My wife, of course, is both my biggest fan and my biggest critic and rarely pulls punches.
Aside from the fact that she's my wife (and thus, always right), she does have a very good point. Greenpeace does do a great deal of good in the world, and of course it does not just sit in an office and pontificate. Its members physically place themselves in harm's way to draw attention to important environmental issues. That's the activism my wife grew up with. She was raised by '60s radicals who today have lost none of their youthful idealism (displayed in their home is a great picture of my in-laws, circa '70s, in full hippie regalia, at a no-nukes march in Washington with my future wife by their side).
So, yeah, my in-laws must think their daughter married a total sellout. (To add insult to injury, I was also one of those liberals who was in favor of overthrowing Saddam Hussein, but of course that subject goes beyond the mission of this blog).
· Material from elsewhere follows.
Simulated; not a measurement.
{"formula": "NbWPt14", "space_group": "P4/mmm", "property": "plasma frequency and Fermi velocity", "method": {"name": "r²SCAN", "program": "The DFT code and BoltzTraP2 26.3.1", "known_error": "In our tests on 28 metals, its plasma frequencies missed the measured ones by 13% in the median and were mostly too high, most of all in the magnets Fe and FeSn, at 1.7 and 2.6 times the measured."}, "notes": ["BoltzTraP2 interpolated the bands from 540 irreducible k-points. The sums over the Fermi surface are at 300 K, without spin–orbit coupling. The plasma frequency is Drude's, unscreened. All electrons are taken to have one mean free path λ, which isn't calculated. Correlations that make electrons heavier are left out."], "structure": {"cell": {"a": 5.575, "c": 7.919}, "sites": [["Nb", "1a", 0, 0, 0], ["W", "1c", 0.5, 0.5, 0], ["Pt", "1b", 0, 0, 0.5], ["Pt", "1d", 0.5, 0.5, 0.5], ["Pt", "2e", 0, 0.5, 0.5], ["Pt", "2f", 0, 0.5, 0], ["Pt", "8r", 0.2514, 0.2514, 0.241]], "relaxed_in": "r²SCAN", "starting_structure": "a calculated one from the Alexandria database"}, "values": {"plasma_frequency_eV": 4.45, "rms_fermi_velocity_1e5_m_per_s": 3.84, "resistivity_times_mean_free_path_1e-16_ohm_m2": 10.9, "lowest_plasma_frequency_eV": 3.06, "highest_plasma_frequency_eV": 5.0, "resistivity_times_mean_free_path_along_best_axis_1e-16_ohm_m2": 9.13, "resistivity_times_mean_free_path_along_worst_axis_1e-16_ohm_m2": 17.9}, "ground_state": {"method": "r²SCAN", "program": "dft", "energy_above_hull_meV_per_atom": 41, "magnetic_order": "none"}, "notes_on_the_results": {"notes": ["The plasma frequency is 5.00 eV in the ab plane and 3.06 along c, with a root mean square of 4.45. On their own k-mesh, these sums have 0.79 states per eV and atom at the Fermi level.", "The resistivity times λ is 9.13 × 10⁻¹⁶ Ω m² in the ab plane and 17.9 along c, with a harmonic mean of 10.9."]}, "run_times": {"this_property": ["r²SCAN single point with band energies, 7 runs (16 atoms, 245 k-points): from 14 s (bands at 40 k-points) to 68 s (bands at 320 k-points) on 16 vCPUs (Intel Xeon), summing to 5.0 min.", "BoltzTraP2, band interpolation and Boltzmann transport, 4 runs (16 atoms, 17 bands): from 4 s (40 irreducible k-points) to 9 s (540 irreducible k-points) on 4 vCPUs (AMD EPYC), summing to 24 s.", "Together these used 82 vCPU-minutes."]}}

Like I told my friend and faithful Small Times correspondent Jack Mason, in an interview he conducted with me for an article he's writing for Salon (I'll let you know when it runs. We all need to help that excellent online magazine survive), I feel horrible over the possibility that the industry I'm covering is about to be painted with a broad "polluter" brush – especially when what is known about nanotech's potential benefits to the environment outweigh what is not known.
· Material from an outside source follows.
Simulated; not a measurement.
{"formula": "C18H20CuN6O10", "space_group": "P-1", "property": "band gap", "method": {"name": "HSE06, without phonons or spin–orbit coupling", "program": "dft", "known_error": "In our tests on nine magnetic oxides of copper, HSE06's gap was always wider than the measured one, by 1.4 eV on average."}, "notes": ["The least direct gap is taken within one spin.", "Excitations within a partly filled d shell can absorb light far below this gap.", "Coordinates of k are in the reciprocal axes of the conventional cell.", "The remaining notes are on the crystal's structure and ground state.", "r²SCAN binds monovalent Cu in oxides too weakly against divalent Cu and the metal, by about 0.1 eV for each Cu atom in our test against measurement. So it makes Cu₂O unstable against CuO and Cu, though the real one is stable.", "r²SCAN+rVV10 can choose the wrong magnetic order, or give one to a crystal that really has none."], "caution": "The crystal's structure or ground state is in some doubt; see the notes after the results.", "values": {"band_gap_eV": 3.59, "gap_type": "indirect", "valence_top_at": "zone-boundary point k = (0.5, 0.5, 0.5)", "conduction_bottom_at": "zone-boundary point k = (0, 0.5, 0)", "least_direct_gap_eV": 3.62, "least_direct_gap_at": "zone-boundary point k = (0.5, 0.5, 0.5)", "sizes_of_the_largest_moments_within_atomic_spheres_μB": {"Cu": 0.74}}, "structure": {"cell": {"a": 6.081, "b": 7.591, "c": 12.299, "alpha": 76.86, "beta": 88.1, "gamma": 70.33}, "sites": [["Cu", "1a", 0, 0, 0], ["C", "2i", 0.1168, 0.4762, 0.3758], ["C", "2i", 0.1523, 0.6884, 0.6436], ["C", "2i", 0.17, 0.1679, 0.5008], ["C", "2i", 0.2653, 0.2153, 0.9055], ["C", "2i", 0.3263, 0.8736, 0.2456], ["C", "2i", 0.37, 0.7146, 0.9033], ["C", "2i", 0.3749, 0.0235, 0.8763], ["C", "2i", 0.4367, 0.0206, 0.1918], ["C", "2i", 0.4361, 0.3277, 0.1625], ["O", "2i", 0.0926, 0.2271, 0.969], ["O", "2i", 0.1514, 0.8664, 0.2033], ["O", "2i", 0.2921, 0.4925, 0.4171], ["O", "2i", 0.3498, 0.3425, 0.8691], ["O", "2i", 0.4279, 0.7683, 0.3414], ["N", "2i", 0.044, 0.3285, 0.4115], ["N", "2i", 0.2805, 0.8897, 0.922], ["N", "2i", 0.3411, 0.1965, 0.2107], ["H", "2i", 0.0105, 0.5869, 0.3059], ["H", "2i", 0.091, 0.8134, 0.6809], ["H", "2i", 0.0468, 0.1366, 0.5625], ["H", "2i", 0.2296, 0.5603, 0.7096], ["H", "2i", 0.2839, 0.7045, 0.5832], ["H", "2i", 0.2531, 0.041, 0.4668], ["H", "2i", 0.2866, 0.6102, 0.9383], ["H", "2i", 0.3021, 0.2033, 0.54], ["H", "2i", 0.3592, 0.6564, 0.3718], ["H", "2i", 0.359, 0.4718, 0.1761]], "relaxed_in": "r²SCAN+rVV10", "starting_structure": "a measured one from the Crystallography Open Database"}, "ground_state": {"method": "r²SCAN+rVV10", "program": "dft", "energy_above_hull_meV_per_atom": 226, "band_gap_eV": 1.83, "magnetic_order": "ferromagnetic", "kind_of_order_is_decided_in_this_method": false}, "notes_on_the_results": {"notes": ["Both edges belong to the majority spin.", "The remaining notes are on the crystal's structure and ground state.", "Its volume ends 7% smaller than in the measured structure from which it began. The calculation leaves out thermal and zero-point expansion.", "The magnetic order is undecided, since the lowest states are too close to rank with confidence.", "The gap depends on the order: in r²SCAN+rVV10 and on the same k-points, another state, with opposed spins and no net moment, has a gap that is 0.05 eV wider."]}, "run_times": {"this_property": ["HSE06 single point with band energies (55 atoms, 18 k-points, bands at 6 k-points, spin-polarised): 71 s on 32 vCPUs (Intel Xeon)."]}}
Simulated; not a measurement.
{"formula": "Ni2Cu2Zn", "space_group": "C2/m", "property": "orbital make-up of the electronic states", "method": {"name": "r²SCAN, with Löwdin's projections of the states", "program": "our DFT code", "known_error": "In our tests on 61 crystals, our DFT code and VASP agreed within 0.05 eV on a centre and 1 point on a share nine times in ten, but another choice of orbitals often changes a share by 10 to 60% of itself, and typically moves a centre by 0.1 eV, or by 0.3 for an early metal's d and 0.7 for a metal's p."}, "notes": ["Our DFT code projects the states on free atoms' orbitals, made orthogonal by Löwdin's method, and our own script averages over energy, so counts and shares are approximate.", "A shell's centre is the mean energy of the middle 80% of its filled states, over all its element's atoms, and its marks are the means around their 10% and 90% points. Its count includes its share of the bonds, so a formally empty shell has one too.", "In our tests against measurement (in arXiv:1505.05245 and arXiv:2007.11150), r²SCAN put the d states of Zn and Cd 1.6 to 3.2 eV too high.", "Energies are from the Fermi level, and states are counted down to −12 eV, or −17 for Zn 3d. A shell may have gaps between its marks, so its centre is a mean and needn't be a level. Weight in a distant band can pull a mark far out, and the centre too.", "Densities of states are of both spins, and are converged to about 5%, except beside narrow peaks and in dips. Those at the Fermi level are averaged over about 0.1 eV, so beside a steep edge they take in its tail.", "The rest of the states lies in shells that aren't named, such as most elements' outer s, or in no orbital, as between the atoms. Most metals' empty p shells aren't projected on, so their neighbours' counts and shares take in part of that weight."], "values": {"filled_shells": {"Ni 3d": {"electrons_per_atom": 9.0, "centre_eV": -1.56, "lower_mark_eV": -3.6, "upper_mark_eV": -0.5}, "Cu 3d": {"electrons_per_atom": 9.8, "centre_eV": -3.18, "lower_mark_eV": -4.4, "upper_mark_eV": -1.6}, "Zn 3d": {"electrons_per_atom": 10.0, "centre_eV": -7.51, "lower_mark_eV": -7.7, "upper_mark_eV": -6.8}}, "states_at_the_fermi_level_per_eV_per_atom": 0.58, "mean_states_per_eV_per_atom_in_ranges_from_the_fermi_level": {"−1.5 to 0 eV": 1.56, "−0.3 to 0 eV": 0.73, "0 to 0.3 eV": 0.47, "0 to 1.5 eV": 0.36}, "shares_at_the_fermi_level_percent": {"Ni 3d": 64, "Cu 3d": 9, "the rest": 26}, "states_at_the_fermi_level_per_eV_per_atom_of_its_element": {"Ni 3d": 0.94, "Cu 3d": 0.13, "Zn 3d": 0.011}}, "structure": {"cell": {"a": 7.924, "b": 3.589, "c": 5.596, "beta": 134.96}, "sites": [["Ni", "4i", 0.4001, 0, 0.2015], ["Cu", "4i", 0.1975, 0, 0.6008], ["Zn", "2a", 0, 0, 0]], "relaxed_in": "r²SCAN", "starting_structure": "a calculated one from the Alexandria database"}, "ground_state": {"method": "r²SCAN", "program": "our DFT code", "energy_above_hull_meV_per_atom": 44, "magnetic_order": "none"}, "notes_on_the_results": {"notes": ["Within 1.5 eV of the Fermi level the density of states, per eV and atom and averaged over about 0.1 eV, is highest (2.58) at −0.80 eV. Within 1.5 eV of the Fermi level it is lowest (0.29) at the upper end of that range."]}, "run_times": {"this_property": ["Our DFT code, r²SCAN single point with density of states (5 atoms, 12×12×12 k-mesh, 22×22×22 k-mesh for the density of states): 47 s on 16 vCPUs (AMD EPYC)."]}}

I have covered local environmental issues during my reporting career, and one thing that I've remained curious about is the idea of risk – the "acceptable" risks we take just commuting to work, vs. the risks associated with, for example, living near a trash incinerator or close to power lines. We make decisions every day about which risks we deem acceptable (or choose to ignore), and which ones we worry about. I've read reports from environmental watchdogs on the local and national levels that assessed various health risks associated with a NIMBY issue, and I've read some ridiculous counterarguments from the "pro-industry side" that compare these risks to the chances of exposure to random horrors by just leaving our house. Usually, both these arguments lack common sense.
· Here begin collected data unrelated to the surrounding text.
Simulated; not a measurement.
{"formula": "Na2VCl5", "space_group": "C2/m", "property": "magnetic ground state among collinear orders", "method": {"name": "r²SCAN+U+rVV10 (U = 1 eV on V)", "program": "dft", "known_error": "On oxides and halides with a U in our tests, it told rightly whether a magnet has a net moment or is an antiferromagnet in 158 of 184, missed measured ordered moments by 0.3 μB on average, and gave an order to 10 of 11 that really have none. Its competing phases and elements may have used any of our builds. Put on one zero, their energies agreed within 0.13 meV per atom in nine of ten, but about one magnetic run in fifty ended in another state."}, "notes": ["The moments are spins alone, and a site's is that within a sphere whose radius is about 0.4 of its atom's shortest bond.", "In our tests on five chlorides and bromides, the gap in r²SCAN with a U was up to 1.5 eV too narrow."], "caution": "Some of these results are doubtful; see the notes after them.", "structure": {"cell": {"a": 11.976, "b": 5.156, "c": 8.062, "beta": 127.39}, "sites": [["Na", "4i", 0.2029, 0, 0.7562], ["V", "2a", 0, 0, 0], ["Cl", "2b", 0, 0.5, 0], ["Cl", "4i", 0.0587, 0, 0.3348], ["Cl", "4i", 0.2415, 0, 0.1501]], "relaxed_in": "r²SCAN+U+rVV10 (U = 1 eV on V)", "starting_structure": "a calculated one from the Alexandria database"}, "values": {"magnetic_order": "antiferromagnetic", "kind_of_order_is_decided_in_this_method": true, "net_moment_μB_per_formula_unit": 0.0, "site_moments_μB": {"V": [1.75, -1.75]}, "list_of_orders": [{"order": "the ground state's order (spins opposed in all of the V–V pairs at 5.16 Å, half at 6.52 Å and half at 6.99 Å)", "energy_meV_per_magnetic_atom": -3.8}, {"order": "parallel spins", "energy_meV_per_magnetic_atom": 0}, {"order": "spins opposed in none of the V–V pairs at 5.16 Å, none at 6.52 Å and all at 6.99 Å", "energy_meV_per_magnetic_atom": 0.2}, {"order": "spins opposed in none of the V–V pairs at 5.16 Å, all at 6.52 Å and none at 6.99 Å", "energy_meV_per_magnetic_atom": 0.7}]}, "ground_state": {"method": "r²SCAN+U+rVV10", "program": "dft", "energy_above_hull_meV_per_atom": 62}, "notes_on_the_results": {"notes": ["By their coarse meshes of k-points, the list's energies can be several meV off.", "Spins are opposed in all of the V–V pairs at 5.16 Å and in half at 6.52 Å. The spins form alternating (1 1 −1) layers, 4.3 Å apart. The pairs that Cl bridges at over 140° are V–Cl–V at 5.16 Å (180°), all opposed.", "This is the lowest state found from ten collinear starts. The list's distances and energies, per V, are from rougher runs with fewer k-points, on the structure relaxed from parallel spins. With the full k-points, and relaxed only where that promised a gain, this state lies 3.7 meV per V below parallel spins. Relaxing this order promised next to no gain, so its structure is the one to which the parallel start relaxed. The list leaves out further states, from +1.1 up.", "The electrons with a U may settle in several states, and this is the lowest that a search found in this cell. A run that starts from free atoms' orbitals, with high parallel spins, ends instead in another insulating state. That lies 13 meV per atom above the lowest state that a search of the orbitals finds, with both on a starting guess that a learned potential had relaxed and DFT hadn't."]}}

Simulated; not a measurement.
{"formula": "Sr2Au3Al", "space_group": "Fmmm", "property": "Bader charges", "method": {"name": "r²SCAN, with Bader's analysis of the density", "program": "our DFT code", "known_error": "In our tests on over 100 crystals, our DFT code's and VASP's mean charges of an element differed by 0.01 e in the median, and by about 0.3 e at most, in perchlorates, where our DFT code's match a calculation with all the electrons."}, "notes": ["Sites are numbered by element in the order of the structure's list, and are given only where an element's atoms differ by 0.05 e or more.", "A Bader charge is not an oxidation state: in a salt it's usually smaller, and in an alloy it also counts how the atoms share the space.", "Our own script averages the atoms' charges, and gives any maximum of the density on a bond between two like atoms of a non-metal or metalloid to those atoms.", "Electrons between the atoms, as in an electride, count as an atom's unless the density has a maximum there.", "The values leave out spin–orbit coupling."], "values": {"mean_charges_e": {"Sr": 1.43, "Au": -1.36, "Al": 1.21}, "charges_of_unlike_sites_e": {"Au1": -1.39, "Au2": -1.34}, "mean_basin_volumes_Å3": {"Sr": 19.4, "Au": 33.6, "Al": 14.7}}, "structure": {"cell": {"a": 8.369, "b": 9.262, "c": 15.921}, "sites": [["Sr", "8f", 0.25, 0.25, 0.25], ["Sr", "8g", 0.2392, 0, 0], ["Au", "8i", 0, 0, 0.1756], ["Au", "16m", 0, 0.2343, 0.4122], ["Al", "8i", 0, 0, 0.3334]], "relaxed_in": "r²SCAN", "starting_structure": "a calculated one from the Alexandria database"}, "ground_state": {"method": "r²SCAN", "program": "our DFT code", "energy_above_hull_meV_per_atom": 62, "magnetic_order": "none"}, "notes_on_the_results": {"notes": ["The remaining notes are on the crystal's structure and ground state.", "Another structure of this formula, one from Alexandria in space group Pmm2, lies 16 meV per atom below the crystal."]}, "run_times": {"this_property": ["Our DFT code, r²SCAN single point with Bader charges (12 atoms, 288 k-points): 22 s on 16 vCPUs (Intel Xeon)."]}}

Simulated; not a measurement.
{"formula": "LaMgSb3", "space_group": "Pbcm", "property": "Bader charges", "method": {"name": "r²SCAN+rVV10, with Bader's analysis of the density", "program": "our DFT code", "known_error": "In our tests on over 100 crystals, our DFT code's and VASP's mean charges of an element differed by 0.01 e in the median, and by about 0.3 e at most, in perchlorates, where our DFT code's match a calculation with all the electrons."}, "notes": ["Sites are numbered by element in the order of the structure's list, and are given only where an element's atoms differ by 0.05 e or more.", "A Bader charge is not an oxidation state: in a salt it's usually smaller, and in an alloy it also counts how the atoms share the space.", "Our own script averages the atoms' charges, and gives any maximum of the density on a bond between two like atoms of a non-metal or metalloid to those atoms.", "Electrons between the atoms, as in an electride, count as an atom's unless the density has a maximum there.", "The values leave out spin–orbit coupling."], "structure": {"cell": {"a": 13.48, "b": 6.131, "c": 6.727}, "sites": [["La", "4d", 0.1845, -0.0016, 0.25], ["Mg", "4c", 0.5929, 0.25, 0], ["Sb", "4c", 0.9993, 0.25, 0], ["Sb", "4d", 0.2687, 0.4872, 0.25], ["Sb", "4d", 0.4209, 0.1545, 0.25]], "relaxed_in": "r²SCAN+rVV10", "starting_structure": "a calculated one from the Alexandria database"}, "values": {"mean_charges_e": {"La": 1.51, "Mg": 1.57, "Sb": -1.03}, "charges_of_unlike_sites_e": {"Sb1": -0.65, "Sb2": -1.27, "Sb3": -1.16}, "mean_basin_volumes_Å3": {"La": 23.5, "Mg": 6.7, "Sb": 36.2}}, "ground_state": {"method": "r²SCAN+rVV10", "program": "our DFT code", "energy_above_hull_meV_per_atom": 63, "magnetic_order": "none"}, "run_times": {"this_property": ["Our DFT code, r²SCAN+rVV10 single point with Bader charges (20 atoms, 168 k-points): 36 s on 16 vCPUs (Intel Xeon)."]}}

What Greenpeace is invoking for nanotech is what they used in previous battles, the Precautionary Principle, which essentially says that we're better safe than sorry. It reduces the possibility of horrible mishaps by limiting scientific exploration when safety is in doubt. In general, I'm in agreement with the principle. It makes perfect sense – if the safety of a technology is in doubt.
The trouble is that Greenpeace is too early on this. Nanotech's safety isn't "in doubt." We don't know enough about the behavior of nanoparticles in our bodies and in the environment to even have a doubt. The Precautionary Principle could reasonably be invoked after we know more about specific nanomaterials under specific conditions. Then, the alarm bells can go off, and Greenpeace can do what they do best: Call attention to the potential problem and demand action.
To Greenepeace's credit, the group did conclude its report with a brief nod to the "number of environmental goods that may arise" from nanotechnology and a call for "a more in-depth analysis of environmental concerns."
A couple of excellent articles on this general topic moved in today's news cycle. Take a look at Fear of the science of the small 'is focused on the wrong things', from the Guardian, and this one from EurekAlert, Nanotechnology: sink or swim?
Now, I hope when we visit this weekend, my in-laws will let me out of the chicken coop and allow me to sleep in the house.